All The Time In My World

All The Time In My World

Sleeping in has never been easy for me, and a couple of days ago I proved there’s no cure for me. Free from any alarms or loud noises in the house, I should have been able to dream until 10 a.m., easy. Instead, I woke myself with a slap to the forehead, a subconscious impulse that told me in the most direct way that it was time for a move-on. Otherwise, it was an act of the divine with a very similar message.

It you had asked me two or three months ago what I was doing with my life, whether I had any free time and whether I could grab something to eat with you in the midst of my daily mayhem, I would have been tempted to strike you. Ok– not really, but I would have certainly heaved in a great gulp of air while slowly shaking my head, contemplating the easiest way to let you down, like “I really wish I could, but I’m slammed. I’m busier than I’ve ever been, with all the [insert usual task list].”

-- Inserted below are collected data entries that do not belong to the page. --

Calculations on AmMn2Eu3O8 [Amm2] with r2SCAN+U yield an E_form of -2.9 eV atom⁻¹.
With DFT (r2SCAN), we obtain for In9MgY2 [P4/mmm] an E_form of -0.4 eV atom⁻¹.
With r2SCAN+rVV10, we obtain for CuRbCsP [P21/m] an E_form of -0.4 eV atom⁻¹.
Calculations on Sr2AuNpS5 [Cmc21] with DFT (r2SCAN) yield an E_form of -1.7 eV atom⁻¹.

DFT-r2SCAN run on orthorhombic Ba₂Rh₃Ir₂B₄ (Fmmm, #69) finished: ρ × λ (worst axis) = 24.0 ×10⁻¹⁶ Ω m²
DFT-r2SCAN run on orthorhombic CaPdPt (Imma, #74) finished: ρ × λ (worst axis) = 16.1 ×10⁻¹⁶ Ω m²
DFT-r2SCAN run on monoclinic Y₂ScHfAs₄ (P2/m, #10) finished: ρ × λ (worst axis) = 25.0 ×10⁻¹⁶ Ω m²
DFT-r2SCAN run on tetragonal ErCo₂Si₂ (I4/mmm, #139) finished: ρ × λ (worst axis) = 18.5 ×10⁻¹⁶ Ω m²
DFT-r2SCAN run on Th2Co17 (R-3m) finished: ρ × λ (worst axis) = 18.1 ×10⁻¹⁶ Ω m², spin polarization of the current = 74 %
DFT-r2SCAN run on tetragonal ZrMo₃ (P4/mmm, #123) finished: ρ × λ (worst axis) = 7.96 ×10⁻¹⁶ Ω m²
DFT-r2SCAN run on tetragonal MgRhGe₄ (I4/mcm, #140) finished: ρ × λ (worst axis) = 27.7 ×10⁻¹⁶ Ω m²
DFT-r2SCAN run on tetragonal LaPt₄Sn₂ (I4/mcm, #140) finished: ρ × λ (worst axis) = 25.7 ×10⁻¹⁶ Ω m²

Things are presently different, whereas then I was praying for precious drops in a time drought, now I’m the one treading and fighting to keep my nose above the downpour. I no longer am an intern at Paste, which not only means that I’m not churning out x number of articles daily, but I also am not spending three hours in a day cutting through Atlanta traffic. A simple nine-to-five in town would still award me fifteen more hours of free-time every week. Right now I don’t know how to manage the excess, other than to tell myself that I’m a professional job hunter. My full-time job is to find work for myself.

No, it’s not a cop-out. It’s what helps me tame my impatience when I’m not getting callbacks. It’s pastoral, a reminder to enjoy where I am without getting too comfortable, and a promise to myself that I will one day do what I’m supposed to be doing.

Does that sound too vague? Yeah, it does. It’s all I have for now.